Bella's whether-you-like-it-or-not birthday party is wrecked when she cuts herself and prompts Jasper into a feeding frenzy, and the Cullens realize that she's just too tasty to be safe. So they leave town permanently. Cue emo music, for Bella's life is empty and worthless without Edward.
No, seriously -- it's empty. We have blank pages with month names on them, presumably to show that life is utterly empty and pointless when Eddie boy is absent -- "that I wasn't the heroine anymore, that my story was over."
But when she deliberately tries to put herself in danger, she hears Edward commanding her to stop. So she buys a motorcycle and starts immersing herself in extreme sports, hoping to hear him over and over again -- and she also gets to know local hunk Jacob Black, who has a supernatural secret of his own. But her near-suicidal antics have disastrous results for Edward, who believes her to be dead... and takes drastic action.
For the record, being seventeen-plus and/or breaking up with your True Luv are a fate worse than death. Teen Romance = True Luv. Catatonia and suicide are valid responses to being dumped. And life is an endless vile morass of nihilistic doom without a Sparkling Undead Coverboy to validate your existance and keep life from being ordinary.
At least, that is what "New Moon" would have you believe, since Stephanie Meyer smothers it in enough teenage melodrama and endless whiny angst to choke a blue whale. Thankfully her purple prose has been toned down -- presumably due to the absence of the "godlike" Edward -- but unfortunately page upon page of whining and suicidal despair is not a good substitute.
The entire story is pretty much devoted to the ever-passive Bella moping and whining as the sound of the world's smallest violin plays. Meyer attaches hilariously melodramatic significance to such scenes as Bella trying to get raped and murdered by a random bunch of guys, or having a recurring emo nightmare about being -- oh gasp of horror -- alone. You'd think being single was a death sentence.

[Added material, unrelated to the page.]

Calculated properties

amorphous InGaZnO₄ generated with a cooling rate of 270 K/ps, In atom (bonded to 5 O; 3.28 Å from the defect) at interstitial H (charge -1; as a hydroxyl; nearest metals Ga at 2.3 Å, Ga at 2.8 Å, In at 3.3 Å, In at 3.3 Å and In at 3.6 Å) by HSE06 on r²SCAN geometries (remark: such values missed their lab check, which had only other elements; a learned potential made the glass; metals trap two of the electrons, and in HSE06 such forms are almost never as stable as charge +1) -> ¹¹⁵In quadrupolar coupling constant C_Q 355 MHz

Belatedly, Meyer realizes that post-breakup angst is not enough to carry even this thin plot. So she quickly spins up a bunch of Bad Evil Restrictive Vampires (with a not-so-subtle anti-Catholic bent), and Edward attempting suicide by the most hilarious method possible -- public sparkling. Such scenes almost mock themselves.
And Bella's endless woe-is-me-for-I-am-a-plain-mortal angst doesn't make her more vulnerable and likable -- it just eats up pages. And while Meyer tries desperately to show Bella's obsession as being True and Eternal Love, it never seems like more than a teenage girl's overwrought crush. And in a feeble attempt at a love triangle, Meyer makes Bella flirt callously with Jacob Black -- a sweet, nice, friendly guy who deserves way better.
"New Moon" is a prolonged, near-plotless slog of teenage melodrama, and it's nothing short of amazing that a grown woman could write such a book. Only for those who enjoy a fine whine.